Idea #2: “I first heard of programmable logic a couple of weeks ago in an article in Popular Science. I’m thinking of using a Cyclone device with a Nios core in my home gardening robot project. I’m wondering if you can download a free sample device from the web along with the design software.”
Idea #3: “I’ve spent the past fifteen years doing ASIC design at ####-#####. Our management has just issued a “no more ASICs” mandate, so I’m reading this article to learn about FPGAs. So far, I haven’t learned anything.”
Idea #4: “I work in the defense industry at #########. #### ### ###### # #####, #####. ## ##### # ### ##### ## #### ##########. ## ## #####? ##, ### # ######!”
Idea #5: “I’m a DSP expert, and am just examining the feasibility of FPGAs for my next project. I find the performance quite attractive, but I’m a little worried about designing actual hardware. Can I generate VHDL directly from MATLAB? No?”
Idea #6: “I am a student at UFPGA working on a master’s thesis. I have attached my VHDL code, which is correct but will not compile for some reason. Could you please review my design and tell me what is wrong with the compiler?”
We’re pretty sure you can come up with something more interesting, true, and insightful than these examples, but we wanted to help you get going. Tell us about yourself. We’ll read all the answers and, in just a few weeks, we’ll tell you back.
In creating new DSP and embedded systems divisions, Xilinx is betting that more than a few of you will fall into one of those two categories. Judging from the past year’s announcements, we’d say a good number of their competitors have similar ideas. Altera’s Stratix II has features targeting both DSP and embedded systems, and Lattice’s ECP-DSP aims to bring low-cost FPGA-based signal processing to the market. EDA is in on the game, too. Synplicity and AccelChip are both marketing tools aimed specifically at helping DSP designers get into FPGAs, and Celoxica has long been working to assist the embedded systems designer targeting programmable logic. The market for such applications is potentially huge, and if these vendors’ hunches turn out to be accurate, even the most optimistic industry analysts may have underestimated the market growth for the next few years.

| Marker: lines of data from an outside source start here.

Calculated properties

Ge (germanium) / PBE / calculated density 5.030 g cm⁻³ / average nearest-neighbor distance ⟨d_NN⟩ 2.497 Å / length of lattice vector a 5.767 Å / avg. distance from Ge to its 4 NNs 2.497 Å [measured: density 5.36 g/cm³ (298 K), a = 5.658 Å (diamond, table headed low temperature)]
CsMgBr3 [P63/mmc] / LAK / harmonic average of the effective mass of holes over crystal directions 1.377 mₑ
GaInSeTe, freestanding sheet / r2SCAN+D3(BJ) (remark: doubtful) / conduction band minimum below the vacuum level 4.38 eV
SnSi₂CGe₂ [Imm2, orthorhombic] / PBE / electronic density of states near the Fermi level (within about 0.4 eV) 0.204 states/eV per atom
SnSSe, sheet, two layers, turned 180°, Se over Sn / HSEsol / computed smallest direct gap 1.770 eV
wurtzite zinc telluride [P6₃mc, hexagonal] / GLLB-SC / CBM effective mass 0.10 mₑ [measured: ZnTe (phase not stated): electron mass 0.122 m_e (3.5 K, cyclotron resonance)]
WNbS₂Se₂ [Pm, monoclinic], 2:2 superlattice / PBE+D3(BJ) / avg. distance from W to its 6 NNs 2.485 Å / avg. distance from Nb to its 6 NNs 2.514 Å
NbVTaCN₂ [Amm2, orthorhombic], 2:2 superlattice / r2SCAN / ΔE_f -0.94 eV per atom
ZrCl₄ (zirconium(IV) chloride) [P2/c, monoclinic] / PBE+D3(BJ) / length of lattice vector a 6.326 Å / unit-cell parameter b 7.407 Å / c-axis lattice parameter 6.208 Å / calculated density 2.808 g cm⁻³ / average nearest-neighbor distance ⟨d_NN⟩ 2.395 Å / lattice angle β of the conventional cell 108.7 degrees [measured: a = 6.361, b = 7.407, c = 6.256 Å (X-ray diffraction, on the paper's own axes), density 2.78 g/cm³ (single crystal, X-ray density, X-ray diffraction)]
WHfS₂Se₂ [P3m1, trigonal], 1:1 superlattice / r2SCAN / electronic density of states near the Fermi level (within about 0.4 eV) 0.149 states/eV per atom
GaInTe₂, freestanding sheet / PBE+D3(BJ) / ΔE_f -0.19 eV per atom
NiBr₂ (nickel dibromide), freestanding sheet / PBE+D3(BJ) / largest on-site spin moment 1.371 μ_B
ScLuLa₆ [Pmm2, orthorhombic], 3:3 superlattice / r2SCAN / electronic density of states near the Fermi level (within about 0.4 eV) 1.554 states/eV per atom
MgCuBe₄ [F4̄3m, cubic] / PBEsol (remark: doubtful: it includes the strain energy of another functional's geometry) / ΔE_f -0.02 eV per atom
HfSe₂ (hafnium(IV) selenide), freestanding sheet, 2L, θ = 180°, Se atop Hf / PBE+D3(BJ) / length of lattice vector a 3.727 Å / average nearest-neighbor distance ⟨d_NN⟩ 2.673 Å / vertical distance between the top and bottom atoms 9.371 Å / spacing d between monolayer centers in the bilayer 6.198 Å
MoSSe, freestanding sheet / PBEsol (remark: doubtful) / conduction band minimum below the vacuum level 4.44 eV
Simulation summary

Q: What does r2SCAN shifted to the HSE06 gap give for monoclinic FeZr2S4 in #8?
A: The refractive index extrapolated to infinite wavelength is 3.88, the ion-clamped dielectric constant is 15.1, the refractive index n (λ = 589 nm) is 2.72, the birefringence Δn at long wavelengths is 0.157, the birefringence Δn at 589 nm is 0.638 and the photon energy at which the direct absorption coefficient reaches 1 μm⁻¹ is 0.81 eV.

Task: estimate the r2SCAN+rVV10 shifted to the HSE06 gap result for Rb2Cu2PaSe4 in C2/m.
Answer: refractive index extrapolated to infinite wavelength 2.39, ion-clamped dielectric constant 5.73, refractive index n (λ = 589 nm) 2.57, birefringence Δn at long wavelengths 0.243, birefringence Δn at 589 nm 0.310 and photon energy at which the direct absorption coefficient reaches 1 μm⁻¹ 2.00 eV

Q: What does r2SCAN shifted to the HSE06 gap with spin–orbit coupling give for monoclinic AsTeS3 in #14?
A: The refractive index extrapolated to infinite wavelength is 3.62, the ion-clamped dielectric constant is 13.1, the refractive index n (λ = 589 nm) is 3.75, the birefringence Δn at long wavelengths is 0.541, the birefringence Δn at 589 nm is 1.700 and the photon energy at which the direct absorption coefficient reaches 1 μm⁻¹ is 0.44 eV.

Task: estimate the r2SCAN shifted to the HSE06 gap result for monoclinic GaAl(PO4)2 in #5.
Answer: refractive index extrapolated to infinite wavelength 1.51, ion-clamped dielectric constant 2.27, refractive index n (λ = 589 nm) 1.52, birefringence Δn at long wavelengths 0.010, birefringence Δn at 589 nm 0.010 and V_d 82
formula, symmetry, case, functional, remark, result
CdMg₂O₄Zn, I4̄2m, "+2.4% (001) biaxial strain, out-of-plane dimension fixed", r2SCAN meta-GGA, without LO-TO splitting, highest Γ-point phonon frequency 497 cm-1
GeO₆TiZn₂, R3, -, HSE06 hybrid DFT, -, computed Eg 4.39 eV
C₄HfNbTi₂, P4mm, using the Ti₂TaNbC₄ cell parameters, DFT-LDA, -, mean density of states in a window of roughly ±0.2 eV centred on EF 0.253 states/eV per atom
C₂NbTi, P6̄m2, -, HSE06 hybrid DFT, -, mean density of states in a window of roughly ±0.2 eV centred on EF 0.227 states/eV per atom; mean carrier speed at the Fermi energy 7.197 10⁵ m/s
As₄In₅P, I4̄, -, HLE17, doubtful: the gap is so narrow that the bands may be crossed or inverted, computed Eg 0.04 eV
AuIn₂Pt, P3̄m1, -, GGA-PBEsol, without LO-TO splitting, highest Γ-point phonon frequency 177 cm-1
Co2NiGe2, R3m, at 4 GPa, AM05, -, mean density of states in a window of roughly ±0.2 eV centred on EF 0.493 states/eV per atom
La₂Mg₂Pd, I4/mmm, -, SCAN, -, mean density of states in a window of roughly ±0.2 eV centred on EF 0.807 states/eV per atom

Simulation summary

MgCd2ZnO4 [P3m1] by MACE-MPA-0 (machine-learned potential) → wavenumber of the lowest-lying optical phonon at the Brillouin zone centre (negative if imaginary) 40.58 cm⁻¹
W4Nb [C2/m, #12] by PET-OMat-S (machine-learned potential) → wavenumber of the lowest-lying optical phonon at the Brillouin zone centre (negative if imaginary) 127.6 cm⁻¹
ordered Ba0.5Ca0.5TiO3 [I-42m, #121], on the lattice of SrCaTi2O6 by DFT-r2SCAN → wavenumber of the lowest-lying optical phonon at the Brillouin zone centre (negative if imaginary) -60.75 cm⁻¹
AlGaNP [Pmc21, #26] by PET-OMat-S (machine-learned potential) → wavenumber of the lowest-lying optical phonon at the Brillouin zone centre (negative if imaginary) 106.8 cm⁻¹
ordered Sn0.5Ge0.5 [C2/m, #12], +0.75% biaxial strain in the (001) plane by PET-OMAD-S (machine-learned potential) → wavenumber of the lowest-lying optical phonon at the Brillouin zone centre (negative if imaginary) 44.20 cm⁻¹
ordered Sn0.5Ge0.5Se [Cm, #8] by DFT-PBE → wavenumber of the lowest-lying optical phonon at the Brillouin zone centre (negative if imaginary) 63.97 cm⁻¹
Li6PBi [P-6m2], +1.5% biaxial strain in the (0001) plane by DFT-PBE → wavenumber of the lowest-lying optical phonon at the Brillouin zone centre (negative if imaginary) 75.67 cm⁻¹
WNb4Si5 [R-3m, #166] by PET-MAD-S 1.6 (machine-learned potential) → wavenumber of the lowest-lying optical phonon at the Brillouin zone centre (negative if imaginary) 73.93 cm⁻¹
cubic lithium bismuthide, +2.4% biaxial strain in the (001) plane, other dimensions held by PBE+D3(BJ) → wavenumber of the lowest-lying optical phonon at the Brillouin zone centre (negative if imaginary) 167.6 cm⁻¹
MoTi2HfN4 [P3m1, #156] by PET-MAD-S 1.6 (machine-learned potential) → wavenumber of the lowest-lying optical phonon at the Brillouin zone centre (negative if imaginary) 115.3 cm⁻¹
Zn2MgO3 [P3m1, #156] by CHGNet 0.3.0 (machine-learned potential) → wavenumber of the lowest-lying optical phonon at the Brillouin zone centre (negative if imaginary) 53.42 cm⁻¹
GaBaBO3Cl2 [P63/m, #176] by SevenNet-l3i5+D3(BJ) (machine-learned potential) → wavenumber of the lowest-lying optical phonon at the Brillouin zone centre (negative if imaginary) -72.01 cm⁻¹
Pd3VZr2Si3 [Amm2, #38] by PET-OMat-S (machine-learned potential) → wavenumber of the lowest-lying optical phonon at the Brillouin zone centre (negative if imaginary) 86.38 cm⁻¹
rhombohedral bismuth(III) selenide by GFN1-xTB (tight binding) → wavenumber of the lowest-lying optical phonon at the Brillouin zone centre (negative if imaginary) 46.28 cm⁻¹
purple gold (AuAl2) by DFT-PBEsol → wavenumber of the lowest-lying optical phonon at the Brillouin zone centre (negative if imaginary) 229.2 cm⁻¹
HfZrO4 [P-4m2] by DFT (LDA) → wavenumber of the lowest-lying optical phonon at the Brillouin zone centre (negative if imaginary) 111.7 cm⁻¹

Calculated properties

Task: estimate the r2SCAN meta-GGA result for PmSe (Fm-3m) (remark: 4f moments left out).
Answer: net magnetic moment 0.0 μB per atom

Task: estimate the r2SCAN meta-GGA result for Al in dilute solid solution in Cr3Si-type trimolybdenum silicide.
Answer: heat of solution of Al on Si's site -1.10 eV, heat of solution of Al on Si's site at saturation -0.01 eV, change of volume by one atom of Al on Si's site 2.2 Å³ and binding energy of Al on Si's site with a vacancy -0.07 eV

Q: What does r2SCAN+rVV10 give for La$_{3}$O$_{3}$Se (#12) (remark: the magnetic order is undecided)?
A: The net magnetic moment is 0.1 μB per atom.

Task: estimate the HSE06 hybrid DFT result for As2Te2Se (C2/m).
Answer: calculated least direct gap 1.06 eV and calculated band gap with spin-orbit coupling 0.91 eV
In the lab, As2Te2Se (amorphous) shows an optical gap of 0.83 eV (298 K, glass; edge at 15% transmission, 0.178 cm thick (absorption about 8 cm-1), optical transmission).

Q: What does r2SCAN meta-GGA give for the (001) surface of Sc5ZrN4 (C2/m)?
A: The surface energy is 1.8 J/m².

Q: What does r2SCAN meta-GGA give for Y3Cu2Ga9 (Immm)?
A: The density is 6.81 g/cm³, the energy above competing phases is 18 meV/atom, the cohesive energy is 3.80 eV/atom and the states at Fermi level is 0.37 per eV per atom.

Task: estimate the r2SCAN meta-GGA result for SrAu4Cd2 (I4/mmm).
Answer: surface energy of the lowest termination of the easiest face 0.68 J/m² and work function of the lowest termination of the easiest face 4.39 eV

Task: estimate the r2SCAN meta-GGA result for the Cu$_{2}$MgIn$_{2}$S$_{5}$(71$\bar{2}$) surface (#8).
Answer: surface energy 0.6 J/m²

Simulation summary

1. In2GaAl2As5 (R3m), (11-20) surface, 4.1 Å film: PBEsol+D3(BJ) ionization potential (IP) 5.29 eV
2. columbite titanium dioxide(100) surface, 9.1 Å film: DFT (PBE) ionization potential (IP) 7.77 eV; vs observed: TiO2 (phase not stated): ionisation energy 7.3 eV
3. Al4 In1 Sb5(100) surface (Imm2, orthorhombic), 6.7 Å film: DFT (PBE) ionization potential (IP) 4.88 eV
4. Hf1 S4 Sn1, (110)-cut slab, about 8 Å thick ({100} on the underlying cubic axes), with Te for the outermost S: HSE06@PBE ionization potential (IP) 6.05 eV
5. GaAl4As5 (R3m), (11-20) surface, 6.1 Å film: PBE+D3(BJ) ionization potential (IP) 5.36 eV
6. In3Ga3S2Se4 (Cm), sheet, 2 layers: r2SCAN+D3(BJ) (remark: doubtful) ionization potential (IP) 5.98 eV
7. As3 Br1 Cl2 Zn6(10-10) surface (P31m, trigonal), 18.5 Å film: DFT (PBEsol) ionization potential (IP) 4.67 eV
8. GaSb (gallium antimonide), (10-10)-cut slab, about 11 Å thick: DFT (PBEsol) ionization potential (IP) 4.48 eV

Calculated properties

According to r2SCAN+rVV10, a single Zn adatom on Mo(110) has a distance to the nearest Mo atom (at the easiest hop's saddle) of 2.59 Å, a height above the clean surface's outermost atom (at the easiest hop's saddle) of 2.14 Å, a Bader charge (at the easiest hop's saddle) of -0.04 e and a magnitude of its Hirshfeld spin moment (at the easiest hop's saddle) of 0.00 μB.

Calculated properties

Pd2AgBa4O6Br2 in I4/mmm / r2SCAN+rVV10 / density ρ 6.66 g/cm^3 / E_compound − E_competing phases 81 meV atom⁻¹ / cohesive energy of the solid 4.67 eV/atom / DOS at EF 0.19 per eV per atom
Simulation summary

With PBEsol, we obtain for the neutral In vacancy (V_In) (site 2 of 3) in ordered In0.5Ga0.5P in Pm (vs. pure elements, 24 atoms/cell) (remark: doubtful) an energy of formation of 3.66 eV.

Calculations on the (010) surface of Te2GeO6 in P21/c (13.8 Å film) with PBEsol yield an electron affinity of 4.22 eV.

With PBEsol, we obtain for the neutral Ca vacancy (V_Ca) in NaCl-type calcium monotelluride (32-site supercell) (remark: doubtful) a total spin magnetic moment of the cell of 0.198 Bohr magnetons and a largest local magnetic moment (spin contribution) of 0.012 Bohr magnetons.

With EAM (force field), we obtain for the (110) surface of B2 CoFe (10.0 Å slab) a surface energy per unit area of 1.76 J/m^2.

With PBEsol, we obtain for a neutral H interstitial defect (H_i) in carborundum in Amm2 (32-atom supercell at +3% equibiaxial strain in (001) of the ordered lattice, silicon-rich environment) an energy of formation of 0.88 eV.

Calculations on the (11-20) surface of TiCu in P-6m2 (6.6 Å slab) with MACE-MPA-0 (machine-learned potential) yield a surface energy per unit area of 1.50 J/m^2.

With r2SCAN+D3(BJ), we obtain for ZrSeS2 in Pm (remark: doubtful) an electron band mass of 0.73 m0.

Calculations on the (11-20) surface of Mg2CdZnO4 in P3m1 (6.6 Å film) with PBEsol yield a surface energy per unit area of 1.06 J/m^2.

Calculations on the (11-20) surface of rhombohedral perovskite lanthanum gallium oxide (8.4 Å slab) with RPBE (remark: doubtful: it includes the strain energy of another functional's geometry) yield a surface energy per unit area of 0.84 J/m^2.

With HSE06@PBE, we obtain for the (11-20) surface of ordered Ga0.5Al0.5P0.5As0.5 in P3m1 (7.9 Å slab) an electron affinity of 3.46 eV.

Calculations on the neutral N vacancy (V_N) in Nb2CN in Imm2 (32-site supercell) with r2SCAN yield a mean outward relaxation of the nearest neighbours around the defect of 0.046 Å and a greatest distance moved by any host atom of 0.050 Å.

With PET-OMat-S (machine-learned potential), we obtain for fluorite CdF2 in Fm-3m a mean atomic volume of 13.8 Å^3/atom. When CdF2 (Fm-3m) is measured, the volume is 13.03 Å³/atom (diffraction).

With PET-OMat-S (machine-learned potential), we obtain for the neutral Sc vacancy (V_Sc) (site 1 of 3) in Sc2AlN3 in P-3m1 (vs. pure elements, 48 atoms/cell) an energy of formation of 8.73 eV.

Calculations on VSnS4 in C2/m with r2SCAN+D3(BJ) yield an average DOS within approximately ±0.2 eV of the Fermi level of 0.306 states/eV per atom, a DOS spin polarization near E_F of 87.36 % and a largest local magnetic moment (spin contribution) of 1.098 Bohr magnetons.

With PBE, we obtain for SrPbZrHfO6 in I-4 (remark: doubtful: it includes the strain energy of another functional's geometry) an energy relative to the composition-weighted average of Sr2ZrHfO6 and Pb2ZrHfO6 in their I4/m forms of -1.413 meV/atom.

Calculations on the (111) surface of fcc elemental ruthenium (6.5 Å slab) with optB88-vdW yield a workfunction of 5.35 eV. When Ru (hcp, P63/mmc) is measured, the work function is 4.8 eV (polycrystal).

Calculated properties

Task: estimate the DFT-PBEsol result for triclinic Pt$_2$WMoNbSi$_6$ [P1] (ordering with P1 symmetry, 100% of pairs unlike).
Answer: energy relative to the Cm order 0.209 meV/atom

Task: estimate the SOGGA result for triclinic WTa$_3$B$_4$ [P$\bar{1}$] (remark: doubtful: it includes the strain energy of another functional's geometry).
Answer: energy relative to the Cm order 1.949 meV/atom

Task: estimate the rVV10 result for trigonal ZrHfS$_2$Se$_2$ [P3m1].
Answer: energy relative to the Cm order 0.034 meV/atom

Q: What does r2SCAN+D3(BJ) give for triclinic BiSbS$_4$ [P1] (ordering with P1 symmetry, 50% of pairs unlike)?
A: The energy relative to the Cm order is 1.607 meV/atom.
Simulation summary

With optB86b-vdW on r2SCAN geometries, we obtain for cobalt diffusion via vacancies in TaN (tantalum(III) nitride) (space group No. 187) (on the N sublattice, in a pair with one N vacancy) (remark: not checked against measurements) a binding energy of the solute–vacancy pair (positive values mean binding) of 1.41 eV.
Calculations on isolated Ru atom on substrate-free 1T-PtSe2 single layer with a cross-layer Se vacancy pair on nearest-neighbour top and bottom sites (relaxed adsorbed position, 46 atoms per periodic cell of the sheet) with HSE06+rVV10 on r2SCAN+rVV10 geometries yield an absolute HOMO level on the vacuum scale, atom side of -5.67 eV and a lowest unoccupied level relative to vacuum on the atom side of -4.54 eV.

DFT results

We ran HSE06 hybrid DFT on a fluorine–hydrogen defect pair (F<sub>O</sub>–H<sub>i</sub>) in low quartz (silica) and found that its charge-state transition level (2+/0) referenced to the VBM is 2.97 eV, its charge-state transition level (2+/0) under the CBM is 4.81 eV, its charge-state transition level (0/2−) referenced to the VBM is 7.28 eV and its charge-state transition level (0/2−) under the CBM is 0.50 eV.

Every silver lining has a cloud, of course. One of the biggest challenges in reaching new markets is education. With a technology as complex as FPGA, potential adopters are frightened by the learning curve and put off by the requirement to learn a complete new vocabulary. This seems to be the thrust behind Xilinx’s new organization. Instead of traveling to a foreign land and teaching the inhabitants FPGA-speak, Xilinx will learn the native tongue of the new customer and approach him on his own terms.
Will this approach bear fruit? We think it’s likely. The big assumption is that the “personas” are on target. Once we hear from you, maybe we’ll be better equipped to guess.